Five mistakes to avoid in off-ice training
Last Updated: April 1, 2009 4:35 PM
Kim Mccullough The Female Game
Back when I was 15 years old, I started doing off-ice training in hopes of getting an edge on my competition and becoming the best female hockey player possible. But I had no idea that the training I was doing was completely inappropriate for me as an aspiring girls hockey player.
Here are the five big mistakes that female hockey players need to avoid if they are going to take their on-ice performance to the next level safely through off-ice training.

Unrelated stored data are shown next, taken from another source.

Calculated properties

TASK predicts that a substitutional Mn impurity at the Cu site (Mn_Cu) (site 2 of 2) in Cu2Y2Te (P-6m2) (5.56% Mn) has a density of states within about 0.4 eV of the Fermi level of 0.487 states/eV per atom, a spin polarisation near the Fermi level of -14.04 % and a largest spin moment on one atom of 4.010 μB.
DFT-PBEsol predicts that Al2InY5 (Fmmm) has a density of states within about 0.4 eV of the Fermi level of 1.151 states/eV per atom.
DFT-PBEsol predicts that a substitutional Li impurity at the Pd site (Li_Pd) (next to 8 Pd and 4 Pt) in Pd3Pt2 (I4/mmm) (1 in 15) has a density of states within about 0.4 eV of the Fermi level of 1.476 states/eV per atom.
DFT (r2SCAN) gives a substitutional W impurity at the vanadium site (W_V) in VInCd2As4 (I-4) (1 in 4) a density of states within about 0.4 eV of the Fermi level of 0.250 states/eV per atom.
r2SCAN+SOC gives a neutral N-on-C antisite (next to 3 Ti and 3 W) in Ti4WC4N (R-3m) (40-atom cell) a density of states within about 0.4 eV of the Fermi level of 0.269 states/eV per atom.
MS-B86bl predicts that a substitutional Ga impurity at the Sn site (Ga_Sn) (next to 2 Ag, 1 Au and 3 Pd) in Sn6AgAu2Pd3 (C2/m) (1 in 18) has a density of states within about 0.4 eV of the Fermi level of 0.350 states/eV per atom.
optB88-vdW gives a neutral Si vacancy (next to 6 Hf and 3 Ti) in HfTiSi (P31m) (27-atom cell) a density of states within about 0.4 eV of the Fermi level of 0.744 states/eV per atom.
rVV10 gives a neutral vacancy on the S sublattice (V_S) (next to 1 Ta and 2 Zr) in ZrTaS4 (P2/m) (24-atom cell) a density of states within about 0.4 eV of the Fermi level of 0.468 states/eV per atom.
BLYP predicts that δ-WN (P-6m2) has a density of states within about 0.4 eV of the Fermi level of 0.532 states/eV per atom.
HSE12s+SOC gives TaSi (Pnma) a density of states within about 0.4 eV of the Fermi level of 0.412 states/eV per atom.
hybrid DFT (HSE06) gives a neutral Au-on-Pd antisite defect (Au_Pd) (site 3 of 3) in AuPd5 (C2/m) (36-atom cell) a density of states within about 0.4 eV of the Fermi level of 1.107 states/eV per atom.
DFT (LDA) predicts that Sn4Cu3MgCa2 (C222) has a density of states within about 0.4 eV of the Fermi level of 0.368 states/eV per atom.
hybrid DFT (HSE06) gives a substitutional Se impurity at the P site (Se_P) in WPdP2 (P6_3/mmc) (1 in 16) a density of states within about 0.4 eV of the Fermi level of 0.202 states/eV per atom.
r2SCAN+rVV10 gives a substitutional Zn impurity at the In site (Zn_In) in Pb3InZr5 (P6_3/mcm) (1 in 4) a density of states within about 0.4 eV of the Fermi level of 0.639 states/eV per atom.
DFT (LDA) gives Zn substituting for Ni in MoPtNi4 (F-43m) (1 in 16) a density of states within about 0.4 eV of the Fermi level of 1.005 states/eV per atom.
DFT-PBEsol predicts that a substitutional Ni impurity at the Co site (Ni_Co) (site 2 of 2) in Zr2HfCo6Si6 (I4/mmm) (16.7% Ni) has a density of states within about 0.4 eV of the Fermi level of 0.592 states/eV per atom, a spin polarisation near the Fermi level of 0.63 %, a net spin moment of the cell of 0.380 μB and a largest spin moment on one atom of 0.258 μB.
BEEF-vdW predicts that a neutral vacancy on the Pt sublattice (V_Pt) in Pt2BaAs2 (I4/mmm) (25-atom cell) has a density of states within about 0.4 eV of the Fermi level of 0.421 states/eV per atom.
optB88-vdW gives ScNi2In (Fm-3m) a density of states within about 0.4 eV of the Fermi level of 0.675 states/eV per atom.
DFT-PBEsol predicts that a substitutional Nb impurity at the Ta site (Nb_Ta) (next to 4 Ge and 1 Si) in V2Ta2GeSi (P4mm) (1 in 8) has a density of states within about 0.4 eV of the Fermi level of 0.562 states/eV per atom.
hybrid DFT (HSE06) predicts that a neutral Nb-on-Sc antisite defect (Nb_Sc) in Rh9Nb2Sc (P4/mmm) (48-atom cell) has a density of states within about 0.4 eV of the Fermi level of 0.443 states/eV per atom.
HISS gives a neutral N interstitial in Ir3Ni4 (I4/mmm) (35-atom cell) a density of states within about 0.4 eV of the Fermi level of 0.632 states/eV per atom.
DFT (r2SCAN) gives a substitutional Ni impurity at the Pd site (Ni_Pd) in PdRh4La6 (I-42m) (1 in 4) a density of states within about 0.4 eV of the Fermi level of 0.625 states/eV per atom.
r2SCAN+rVV10 gives a neutral S vacancy (site 1 of 3) in NbW3S3Se5 (P3m1) (36-atom cell) a density of states within about 0.4 eV of the Fermi level of 0.283 states/eV per atom.
DFT (r2SCAN) gives Al4Ga3ZnBa2 (P-4m2) a density of states within about 0.4 eV of the Fermi level of 0.271 states/eV per atom.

Mistake #1 - Lifting too much weight:
When I first starting training off the ice, I was working out with guys who were already playing major junior and college hockey. I didn't want to be seen as the "weak" girl - so I was always pushing myself to lift more weight than I should have been in a desperate attempt to "keep up with the boys". Trying to train (and keep up) with future NHL stars and men's college hockey players when I was 15 years old seems crazy now - especially since I had absolutely no experience with off-ice training. Lifting too much weight was especially dangerous, especially when coupled with mistake #2.

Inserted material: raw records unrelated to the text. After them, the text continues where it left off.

Computed values

hexagonal lithium vanadium telluride LiVTe₂ in P6₃/mmc, #194
functional: LAK
remark: doubtful: the gap is so narrow that the bands may be inverted
me*: 0.90 m₀

monoclinic TiSnS₂Te₂ in C2, #5, lattice parameters set to WSnS₂Te₂ values
functional: HSE06
mean nearest-neighbour distance: 2.469 Å
average of the 2 shortest interatomic distances from the Ti site: 2.297 Å

monoclinic Pb₂SeS in C2/m, #12
functional: PBEsol
G_VRH: 31.19 GPa
Young's modulus (Voigt–Reuss–Hill average): 79.05 GPa
highest Γ-point phonon frequency of the simulation cell: 202.8 cm-1
Poisson's ratio νH in the Hill approximation: 0.267
polycrystalline longitudinal sound velocity: 3.488 km/s
isotropic aggregate VS: 1.966 km/s

Sr2SeS in P4/mmm
functional: r2SCAN
mean phonon thermal conductivity κph at a temperature of 300 K: 8.361 W/(m·K)
300 K lattice thermal conductivity (LTC) transverse to the c axis: 8.583 W/(m·K)
κL along the c axis at room temperature: 7.917 W/(m·K)
orientation-averaged phonon thermal conductivity at room temperature for isotopically pure material: 8.533 W/(m·K)

rhombohedral CdCN₂ in R-3m, #166, +1% biaxial strain parallel to (0001)
functional: r2SCAN
lowest zone-center optical phonon frequency (negative if imaginary): 188.9 cm-1
mean electronic dielectric constant ε∞: 4.130
polarization-averaged long-wavelength refractive index: 2.032
birefringence n∥ − n⊥ relative to the optic axis: 0.640

BaRuAsO6 in P312
functional: BLYP
remark: not the ground state
volume per atom: 16 Å³ per atom

ramsdellite TiO₂, at 20 gigapascals
functional: HISS
volume per atom: 9 Å³ per atom
expt.: TiO2 (Pnma) at ambient pressure: volume = 11.43 Å³/atom (diffraction)

cubic Nb-Mo-Au compound Nb₂MoAu in Fm-3m, #225
functional: HSE06
K0: 215 GPa

TiTe4 in P4/mcc
functional: HSEsol
average DOS within approximately ±0.2 eV of the Fermi level: 0.146 states/eV per atom

monoclinic Pb₅Se₄Te in C2/m, #12, +1.5% [001] uniaxial strain
functional: r2SCAN
volume per atom: 31 Å³ per atom

rhombohedral potassium samarium selenide KSmSe₂ in R-3m, #166
functional: PBEsol
lattice parameter a: 4.271 Å
unit-cell edge length c: 22.45 Å
crystal density: 4.880 g cm⁻³
mean nearest-neighbour distance: 3.009 Å

Hf2WAu in P4/mmm
functional: PET-OMat-S (machine-learned potential)
K0: 152 GPa

rhombohedral Nb-Ir-Co compound Nb₂IrCo₃ in R-3m, #166, lattice parameters set to Zr₂IrCo₃ values
functional: HISS
theoretical band gap Eg: 0.0 eV

tetragonal barium calcium rhodium germanide BaCaRh₂Ge₂ in P4mm, #99
functional: PET-OMat-S (machine-learned potential)
volume per atom: 25 Å³ per atom

CuAsS in P-3m1
functional: PBEsol
average DOS within approximately ±0.2 eV of the Fermi level: 0.272 states/eV per atom
G_VRH: 23.71 GPa
Young's modulus (Voigt–Reuss–Hill average): 64.87 GPa
elastic stiffness constant C11: 112.1 GPa
elastic stiffness constant C12: 83.00 GPa
elastic stiffness constant C13: 43.69 GPa

tetragonal K₂TeBr₄ in I4/mmm, #139
functional: PBEsol
enthalpy of formation: -1.2 eV per atom

trigonal LiNbO₃
functional: PBEsol
K0: 116 GPa
expt.: bulk modulus = 112 GPa

monoclinic cesium iodide CsI₂ in C2/m, #12
functional: r2SCAN
lattice parameter a: 7.375 Å
length of lattice vector b: 7.373 Å
unit-cell edge length c: 12.83 Å
crystal density: 3.841 g cm⁻³
mean nearest-neighbour distance: 3.345 Å
conventional-cell β: 106.6 °

tetragonal BaMgAsCl in P4/nmm, #129
functional: PET-MAD-S 1.6 (machine-learned potential)
lowest zone-center optical phonon frequency (negative if imaginary): 49.71 cm-1

trigonal SnSi₄C₅ in P3m1, #156
functional: LAK
theoretical band gap Eg: 1.3 eV

tetragonal PbSiP₂ in I-42d, #122, lattice parameters set to CdSiP₂ values
functional: LDA
average DOS within approximately ±0.2 eV of the Fermi level: 0.271 states/eV per atom

tetragonal Rb₂CdF₂Cl₂ in I4/mmm, #139
functional: r2SCAN+D4
lowest zone-center optical phonon frequency (negative if imaginary): 56.13 cm-1
mean electronic dielectric constant ε∞: 2.520
polarization-averaged long-wavelength refractive index: 1.587
birefringence n∥ − n⊥ relative to the optic axis: 0.049

orthorhombic Y-Pt-Ag compound Y₂Pt₂Ag in Immm, #71
functional: r2SCAN
volume per atom: 21 Å³ per atom

Bi2Ti4O11 in C2/m, +0.5% uniaxial strain along [010]
functional: HSE06
theoretical band gap Eg: 3.6 eV
expt.: unstrained Bi2Ti4O11 (monoclinic, C2/c): optical gap = 3.24 eV (powder, UV-Vis diffuse reflectance)

orthorhombic magnesium lead sulfide MgPb₂S₃ in Immm, #71
functional: B1WC
theoretical band gap Eg: 1.2 eV

orthorhombic palladium silicide PdSi₂ in Pnnm, #58
functional: PBEsol
lowest zone-center optical phonon frequency (negative if imaginary): 58.88 cm-1

HfCu4Zn in F-43m
functional: PBEsol
enthalpy of formation: -0.2 eV per atom

trigonal CaMg₂PAs in P3m1, #156
functional: PBEsol
volume per atom: 22 Å³ per atom

tetragonal MgCd₂S₂Se in I-4m2, #119, +0.8% biaxial strain parallel to (001)
functional: HSE06
theoretical band gap Eg: 2.4 eV

orthorhombic calcium magnesium hafnium oxide CaMgHf₂O₆ in Imm2, #44
functional: PBEsol
me*: 0.59 m₀

chalcopyrite-type CuPN₂
functional: r2SCAN
volume per atom: 10 Å³ per atom

KAgH2 in C2/m
functional: PET-OMAD-S (machine-learned potential)
volume per atom: 19 Å³ per atom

Mistake #2 - Using poor form when lifting:
Lifting too much weight with bad form is a recipe for disaster for any athlete. I always thought that lifting more weight was more important than lifting the weight with perfect form. To me, higher weights meant I was stronger - when in reality, I was just cheating my way through the lifts, using completely improper form in order to try to move a bigger weight.
Mistake #3 - Using too many machines:
As a young player, I remember taking great pride in how much weight I could push on the leg press machine - and it wasn't pretty. I would have been much better off focusing on single-leg body-weight strength exercises, instead of huffing and puffing away on those stupid machines. Now my philosophy on machine-based training is simple: girls hockey players should NOT be training on weight training machines.

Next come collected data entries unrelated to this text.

First-principles data

With PBEsol, we obtain for RhCa2O4 [I4/mmm] a reflectance at 589 nm of 17.43 %, a refractive index at 589 nm of 2.278, an extinction coefficient at 589 nm of 0.539, a refractive index at 193 nm of 1.778 and an extinction coefficient at 193 nm of 1.340.
With PBEsol, we obtain for IrAlO4 [I41md] (remark: doubtful: two programs disagree under PBEsol) a reflectance at 589 nm of 25.45 %, an extinction coefficient at 589 nm of 1.229 and an extinction coefficient at 193 nm of 1.085.
With AM05, we obtain for PdPt3Ge8 [Pm-3m] (remark: doubtful) a reflectance at 589 nm of 59.64 %, a refractive index at 589 nm of 2.541 and an extinction coefficient at 589 nm of 3.556.
With r²SCAN, we obtain for SbNiF6 [R-3] (at 3 GPa) a reflectance at 589 nm of 21.34 %, a refractive index at 589 nm of 2.085, an extinction coefficient at 589 nm of 1.042, a refractive index at 193 nm of 1.620 and an extinction coefficient at 193 nm of 0.537.
Calculations on SnAg3Pt4 [I4/mmm] ((110) plane strained biaxially by -2.4%) with PBEsol yield a reflectance at 589 nm of 59.43 %, a refractive index at 589 nm of 2.644, an extinction coefficient at 589 nm of 3.576, a refractive index at 193 nm of 1.633 and an extinction coefficient at 193 nm of 1.661.
Calculations on Al4Co5Ti [P4/mmm] with PBEsol yield a reflectance at 589 nm of 48.94 %, a refractive index at 589 nm of 3.111, an extinction coefficient at 589 nm of 2.733, a refractive index at 193 nm of 1.841 and an extinction coefficient at 193 nm of 2.189.
Calculations on ordered PbZnSe0.5Te1.5 [P-4m2] (same cell size and shape as Cd2Zn2SeTe3) with PBEsol yield a reflectance at 589 nm of 37.67 %, a refractive index at 589 nm of 3.751, an extinction coefficient at 589 nm of 1.224, a refractive index at 193 nm of 1.345 and an extinction coefficient at 193 nm of 2.231.
Calculations on Ta2AlTiO8 [P2] with r²SCAN yield a reflectance at 589 nm of 12.11 %, a refractive index at 589 nm of 1.986, an extinction coefficient at 589 nm of 0.349, a refractive index at 193 nm of 2.158 and an extinction coefficient at 193 nm of 1.458.
Calculations on Cu5Ta [P4/mmm] with r²SCAN yield a reflectance at 589 nm of 72.34 %, a refractive index at 589 nm of 1.614, an extinction coefficient at 589 nm of 4.062 and an extinction coefficient at 193 nm of 2.059.
Calculations on CaH2 [Fm-3m] with LDA yield a reflectance at 589 nm of 14.68 %, a refractive index at 589 nm of 2.242, an extinction coefficient at 589 nm of 0.002, a refractive index at 193 nm of 1.660 and an extinction coefficient at 193 nm of 1.179.
Calculations on CaNbVO6 [P-1] (P-1 order with 67% unlike pairs) with r²SCAN (remark: doubtful: two programs disagree under PBEsol) yield a reflectance at 589 nm of 16.68 % and an extinction coefficient at 193 nm of 1.212.
With PBEsol, we obtain for Al6PtCo5 [Cmmm] a reflectance at 589 nm of 45.42 %, a refractive index at 589 nm of 2.637, an extinction coefficient at 589 nm of 2.469, a refractive index at 193 nm of 2.262 and an extinction coefficient at 193 nm of 2.321.
Calculations on TaP [I41md] ((100) plane strained biaxially by +1.5%) with LDA yield a reflectance at 589 nm of 47.41 %, a refractive index at 589 nm of 4.104, an extinction coefficient at 589 nm of 2.272, a refractive index at 193 nm of 2.405 and an extinction coefficient at 193 nm of 2.515.
With PBEsol, we obtain for MoCl3 [Pm-3m] (at 1 GPa) (remark: doubtful: two programs disagree under PBEsol) a reflectance at 589 nm of 40.66 %, a refractive index at 589 nm of 0.297 and an extinction coefficient at 589 nm of 0.566.
Calculations on SnSe [I4/mmm] with LDA yield a reflectance at 589 nm of 60.42 %, an extinction coefficient at 589 nm of 3.857, a refractive index at 193 nm of 1.346 and an extinction coefficient at 193 nm of 1.579. As measured, SnSe (orthorhombic distorted rock salt, Pnma) has a refractive index of 3.9 (300 K).
Calculations on TaTi5SiC3 [P3m1] with revTPSS yield a reflectance at 589 nm of 51.41 %, a refractive index at 589 nm of 3.153, an extinction coefficient at 589 nm of 2.951, a refractive index at 193 nm of 1.582 and an extinction coefficient at 193 nm of 2.321.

Instead of having an athlete perform abdominal crunches or chest presses on a machine, we should be teaching them how to move and control their entire body in free space. Think about it - when was the last time you saw a hockey player execute a skill or movement on the ice while fully supported by some bulky machine or by using only a few muscles at a time? In order to excel on the ice, players must master fundamental movement patterns off the ice that integrate coordination, balance and strength - and that can't happen while sitting on a machine.
Mistake #4 - never taking a day off:
I genuinely believed that every day I took off, another aspiring female hockey player would be training her hardest, and when we met up on the ice, she would beat me. It's silly I know - but that's the mentality that drove me to be my best on and off the ice each and every day. I can count on two hands the number of days I took off from on-ice or off-ice training the entire time I was in high school and college. Again, I was dedicated and committed. But I never gave my body the chance to recover, and that's what ultimately led to my body breaking down and my early retirement.
Mistake #5 - not building a foundation of strength and stability first:
This is probably my biggest mistake of all. I now know that if I had built up the foundation of core stability and single-leg strength that I needed to excel at the elite levels of women's hockey, before I started throwing big heavy weights around, my career would have been much longer and more successful.
I thought strength training meant weight training. All hockey players, no matter their age or ability level, must build a solid foundation of body-weight strength and stability before they touch a weight. Period.
So there you have it - the five biggest off-ice training mistakes I made as an aspiring girls hockey player. Girls need to train hard and get stronger if they want to take their performance to the next level, but they also need to train smart.